As gasoline prices spike, expect more pain at the pump

Rising gasoline prices have crude producers, futures market traders and oil investors in the black and Lowcountry motorists seeing red.

"I keep reading how much better the economy is doing, but it's not getting a whole lot better for me or anyone I know," said Steve Walthen of Beaufort, filling up Saturday at a Port Royal gas station. "It was kind of sneaky. Gas just started creeping up in price and now we're looking at $3 a gallon again."

The average national price of a gallon of regular gasoline hit $2.70 on Thursday, according to AAA. The price of gasoline is up 67 percent from this time last year and at its highest level since October 2008.

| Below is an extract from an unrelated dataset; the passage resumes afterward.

DFT results

Formula, Symmetry, Theory, Thermal pressure coefficient at room temperature (PBEsol) [MPa/K]
Yb2RhCu3, R-3m, PBEsol, 4.51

A survey of 10 Beaufort-area gas stations Saturday found prices between $2.59 and $2.71 for a gallon of regular gasoline. A survey of eight stations on Hilton Head Island and in Bluffton on the same day found prices between $2.58 and $2.69 for a gallon of regular gasoline.

Across South Carolina, gas prices are the highest they've been in 15 months, according to AAA Carolinas.

Prices in South Carolina are fifth-lowest in the nation and still well below prices in Alaska, California and Hawaii, where motorists are already paying more than $3 per gallon.

Economic experts say gasoline prices are rising because the price of oil, like all commodities, has been driven up by increased global demand and a weakened U.S. dollar.

Wanda Frazier of Yemassee said she is not looking forward to wincing every time she fills up as she did in 2008.

"I wish I could do without it," Frazier said. "It's a necessity. Complaining about the price of gas is a lot like complaining about the weather. It is what it is and I guess we just have to roll with it. It doesn't mean I have to like it and trust me, I don't."

Skyrocketing gas prices could spell big trouble for a U.S. economy struggling to recover after a nearly two-year recession.

Every 10-cent hike in gas prices equated to an additional $14 billion a year out of consumers' pockets, Miller Tabak equity strategist Peter Boockvar wrote in a research note on Thursday.

Americans are spending $1 billion per day on gas.